German politicians seek tax break for electric car buyers

BERLIN (Reuters) - Germany’s coalition parties plan to boost demand for electric cars by exempting them from vehicle tax, according to a draft document seen by Reuters on Wednesday.

A battery charger sign for electric cars is painted on the ground of a parking ground near the soccer stadium in Wolfsburg, Germany, April 6, 2016. REUTERS/Kai Pfaffenbach

German auto executives have long pushed the government to introduce incentives to lift demand for electric cars. The government aims to increase the number of electric cars on German roads to a million by 2020 from just 50,000.

Under the proposed scheme individuals who buy an electric car before 2020 would not have to pay vehicle tax for 10 years, the eight-page document on “Automobility of the future”, shows.

Further measures included in the document prepared for a meeting of party executives in Rust, southern Germany, include a massive expansion of charging stations, raising the share of electric cars in the government’s fleet to 20 percent from Jan. 1, 2017 and a research program to boost the development of batteries.
---------------
In the report on German tax breaks for electric cars, how long would someone who buys an electric car before 2020 be exempt from vehicle tax?
---------------
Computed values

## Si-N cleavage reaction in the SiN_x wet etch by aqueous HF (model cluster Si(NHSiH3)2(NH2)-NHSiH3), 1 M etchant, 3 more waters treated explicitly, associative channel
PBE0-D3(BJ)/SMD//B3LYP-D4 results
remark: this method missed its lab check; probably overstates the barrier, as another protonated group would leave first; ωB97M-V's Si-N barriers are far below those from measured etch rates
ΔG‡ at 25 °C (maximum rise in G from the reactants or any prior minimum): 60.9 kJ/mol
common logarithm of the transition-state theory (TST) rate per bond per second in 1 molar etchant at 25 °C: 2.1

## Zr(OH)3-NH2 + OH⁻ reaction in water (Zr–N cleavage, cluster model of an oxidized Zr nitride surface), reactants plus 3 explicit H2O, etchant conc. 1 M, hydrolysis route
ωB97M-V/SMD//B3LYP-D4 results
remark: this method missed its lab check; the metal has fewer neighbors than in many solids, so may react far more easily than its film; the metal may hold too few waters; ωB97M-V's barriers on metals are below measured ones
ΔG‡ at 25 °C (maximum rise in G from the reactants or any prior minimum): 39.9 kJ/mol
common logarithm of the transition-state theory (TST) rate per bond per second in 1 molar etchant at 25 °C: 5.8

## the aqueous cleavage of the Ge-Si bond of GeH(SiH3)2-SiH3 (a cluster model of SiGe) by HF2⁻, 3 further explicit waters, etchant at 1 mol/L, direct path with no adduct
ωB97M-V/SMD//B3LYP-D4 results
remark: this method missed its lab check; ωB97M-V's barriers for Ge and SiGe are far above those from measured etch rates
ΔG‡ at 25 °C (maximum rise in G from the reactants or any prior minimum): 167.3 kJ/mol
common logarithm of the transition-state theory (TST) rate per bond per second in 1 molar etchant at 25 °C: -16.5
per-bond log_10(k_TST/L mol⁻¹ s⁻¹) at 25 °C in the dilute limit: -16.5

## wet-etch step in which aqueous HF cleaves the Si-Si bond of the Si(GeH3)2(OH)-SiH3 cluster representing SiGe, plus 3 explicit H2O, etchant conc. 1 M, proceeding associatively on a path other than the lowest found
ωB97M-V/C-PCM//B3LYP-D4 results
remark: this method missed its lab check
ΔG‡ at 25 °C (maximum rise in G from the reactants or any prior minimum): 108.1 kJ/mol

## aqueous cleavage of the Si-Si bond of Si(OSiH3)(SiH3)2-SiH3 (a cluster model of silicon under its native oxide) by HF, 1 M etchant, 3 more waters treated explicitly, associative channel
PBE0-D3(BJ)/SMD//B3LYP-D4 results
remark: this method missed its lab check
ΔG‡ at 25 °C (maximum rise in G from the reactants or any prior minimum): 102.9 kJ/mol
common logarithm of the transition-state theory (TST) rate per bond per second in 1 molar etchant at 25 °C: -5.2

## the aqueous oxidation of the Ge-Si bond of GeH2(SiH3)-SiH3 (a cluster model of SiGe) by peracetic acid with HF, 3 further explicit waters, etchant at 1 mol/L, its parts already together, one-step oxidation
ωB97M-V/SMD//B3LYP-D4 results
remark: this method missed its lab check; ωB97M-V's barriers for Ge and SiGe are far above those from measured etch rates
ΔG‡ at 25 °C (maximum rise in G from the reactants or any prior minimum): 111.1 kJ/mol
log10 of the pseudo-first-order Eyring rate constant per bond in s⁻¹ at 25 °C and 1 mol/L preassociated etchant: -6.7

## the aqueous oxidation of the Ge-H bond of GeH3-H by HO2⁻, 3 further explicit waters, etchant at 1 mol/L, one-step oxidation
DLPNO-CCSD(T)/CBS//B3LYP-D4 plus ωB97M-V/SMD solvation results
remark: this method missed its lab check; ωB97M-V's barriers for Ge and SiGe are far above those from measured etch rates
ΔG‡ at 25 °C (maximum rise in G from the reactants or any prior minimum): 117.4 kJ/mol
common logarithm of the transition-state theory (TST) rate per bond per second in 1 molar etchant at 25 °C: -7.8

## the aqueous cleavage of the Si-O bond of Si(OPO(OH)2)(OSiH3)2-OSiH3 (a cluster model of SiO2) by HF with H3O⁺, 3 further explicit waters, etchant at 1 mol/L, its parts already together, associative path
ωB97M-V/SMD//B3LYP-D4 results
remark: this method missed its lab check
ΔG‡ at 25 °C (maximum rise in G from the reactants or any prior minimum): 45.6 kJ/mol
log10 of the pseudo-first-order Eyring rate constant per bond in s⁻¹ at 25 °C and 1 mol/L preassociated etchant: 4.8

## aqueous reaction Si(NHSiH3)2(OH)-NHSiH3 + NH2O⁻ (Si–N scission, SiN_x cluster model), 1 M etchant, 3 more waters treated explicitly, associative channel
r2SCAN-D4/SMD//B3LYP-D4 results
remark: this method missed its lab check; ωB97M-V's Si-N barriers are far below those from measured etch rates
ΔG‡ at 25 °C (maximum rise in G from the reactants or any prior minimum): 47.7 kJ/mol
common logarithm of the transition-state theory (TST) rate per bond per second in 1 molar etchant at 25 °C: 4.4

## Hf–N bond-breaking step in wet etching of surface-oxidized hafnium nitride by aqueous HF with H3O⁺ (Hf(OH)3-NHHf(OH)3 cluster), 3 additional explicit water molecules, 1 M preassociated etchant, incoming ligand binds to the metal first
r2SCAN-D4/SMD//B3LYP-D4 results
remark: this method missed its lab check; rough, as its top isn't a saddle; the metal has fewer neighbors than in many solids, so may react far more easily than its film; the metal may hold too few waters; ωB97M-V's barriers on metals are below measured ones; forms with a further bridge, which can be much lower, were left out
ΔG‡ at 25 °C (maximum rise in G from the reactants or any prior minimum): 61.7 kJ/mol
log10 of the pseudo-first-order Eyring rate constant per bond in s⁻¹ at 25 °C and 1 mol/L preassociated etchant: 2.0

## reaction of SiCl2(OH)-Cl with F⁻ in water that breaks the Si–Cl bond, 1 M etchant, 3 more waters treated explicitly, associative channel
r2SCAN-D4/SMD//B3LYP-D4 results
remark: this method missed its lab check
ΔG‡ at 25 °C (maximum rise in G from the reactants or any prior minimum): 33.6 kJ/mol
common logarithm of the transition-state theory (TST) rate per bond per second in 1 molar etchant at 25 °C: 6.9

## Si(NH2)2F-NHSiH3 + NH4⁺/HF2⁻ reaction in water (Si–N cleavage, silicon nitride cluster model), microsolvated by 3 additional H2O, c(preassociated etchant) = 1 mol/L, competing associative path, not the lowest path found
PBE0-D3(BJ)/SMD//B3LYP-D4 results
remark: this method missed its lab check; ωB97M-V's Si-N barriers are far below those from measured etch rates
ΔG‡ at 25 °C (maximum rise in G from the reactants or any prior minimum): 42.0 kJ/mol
---------------
#### Response:
For 10 years.